I made this when I was 19, before I changed career ambitions to programming. Maybe it’s moderately interesting as an actual 1999 website time capsule.

There’s no CSS because IIRC it didn’t work very well in Netscape 4. Layout was done with tables and frames. The front page looks oddly tiny now, but I guess it was the correct size on a 1024*768 screen. I remember being happy about coming up with a frame trick for vertically centering that menu box. (A classic web design conundrum!)

3 comments

I like this layout, which is really how I remember the late-1990s web:

https://anioni.com/pauli/site1999/work/nurminen1-01.html

A well considered arrangement of structure, content and design. Something we do not get to see that much anymore.

It's so much harder to pull it off with the huge range in screen sizes and resolutions. Back then you could make an 800x600 (or maybe even up to 960 width) design and it would work on 99% of the monitors (rarely did anyone have more than 1024x768).
That's solvable with vw/vx-units in CSS.

I think the range in aspect ratios is the bigger problem. It's hard to get around without resulting in a nasty reactive design where everything keeps shuffling around as you resize the window.

Sure, very solvable nowadays with media queries, flex box, grid, screen width and height units, etc. These features didn't exist in 90s CSS.

But even though the tools exist today, it is still challenging to do well. Agreed that aspect ratio variability is a bigger problem (we can no longer count on 4:3 as the standard).

I have a 4K monitor on my desk with 100% scaling, and one of the things that always gives me a chuckle is maximizing a browser window.

Most websites just stop getting wider after a certain point, which is fine because you wouldn't want to read a line of text that long anyway. It's usually a column in the middle maybe 1/3rd of the screen.
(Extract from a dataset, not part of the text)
LAK on r2SCAN geometries run on a-In-Ga-O (cation ratio In:Ga = 1:2), In atom (neighbours O at 2.12, 2.14, 2.18, 2.21, 2.26 and 2.57 Å; nearest metal Ga at 3.22 Å; 5.01 Å from the defect) at an O vacancy holding one H (charge 0; as H on metal; the missing O was bonded to 2 In and 1 Ga; nearest metals In at 1.8 Å, Ga at 1.9 Å, In at 2.4 Å, Ga at 3.2 Å and Ga at 3.3 Å) (remark: not checked against measurements; a learned potential made the glass; it may ionize in a larger cell; the isotropic part lacks core polarization; this form is never the stable one in HSE06) finished: A_iso(¹¹⁵In) = 71.1 MHz, smallest-magnitude principal value of the ¹¹⁵In hyperfine tensor = 70.6 MHz, ¹¹⁵In hyperfine coupling tensor principal component (intermediate in magnitude) = 70.6 MHz, principal hyperfine parameter A_ii of ¹¹⁵In (largest in magnitude) = 72.1 MHz
LAK on r2SCAN geometries run on amorphous In-Ga-Zn oxide (In:Ga:Zn = 3:1:2), In atom (neighbours O at 2.11, 2.14, 2.15, 2.18 and 2.20 Å; nearest metal In at 3.13 Å; 2.02 Å from the defect) at an O vacancy (charge +1; the missing O was bonded to 3 In; nearest metals In at 2.0 Å, In at 2.0 Å, In at 2.2 Å, Ga at 3.5 Å and Zn at 3.7 Å) (remark: not checked against measurements; a learned potential made the glass; the isotropic part lacks core polarization; this form is never the stable one in HSE06) finished: A_iso(¹¹⁵In) = 721 MHz, smallest-magnitude principal value of the ¹¹⁵In hyperfine tensor = 683 MHz, ¹¹⁵In hyperfine coupling tensor principal component (intermediate in magnitude) = 687 MHz, principal hyperfine parameter A_ii of ¹¹⁵In (largest in magnitude) = 794 MHz
r2SCAN run on a-In–Ga–Zn–O with cation ratio In:Ga:Zn = 1:3:6, In atom (neighbours O at 2.11, 2.12, 2.15 and 2.21 Å; nearest metal Ga at 3.24 Å; 2.31 Å from the defect) with the most spin in its sphere at an O vacancy (charge +1; the missing O was bonded to 3 In and 1 Zn; nearest metals In at 2.3 Å, Zn at 2.5 Å, In at 2.5 Å, In at 2.6 Å and In at 3.0 Å) (remark: not checked against measurements; a learned potential made the glass; it may ionize in a larger cell; this method's Ga and In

The typical thing was a fixed width container table wrapped with <CENTER> tags. Then you set textalign on that table. Voilá your table fit all your content with a fixed size/aspect but would float center on the page of someone with larger than 800x600 or whatever minimum you designed for.
While numerous websites settled for a fixed width indeed (I think, this was mostly a US school of thinking), responsive designs were somewhat doable with table layouts. What you couldn't do was a general change of element order etc. (However, you could respond in JS using `document.write()` on first render.)

E.g. (this was a demo installation for a brandable horoscope service, not exactly 1999, but from 2000): https://www.masswerk.at/demo/easyphone/

You know it's funny, those demo scene photos would probably be thought of as AI generated these days. Maybe it's the 'dreaminess'?

Dare post them on Artstation? xd

I had the same thought earlier this year when I saw what Midjourney is capable of. The style that I’d spent many years in my youth trying to master was now available at a push of a button.

It felt like I had dodged a bullet by switching to programming instead of pursuing an art career. That happened primarily because I realized fairly quickly that my talent was quite limited and there were thousands of better artists in this space, everyone competing over the Internet. Specializing on a programming niche felt like a better long-term plan.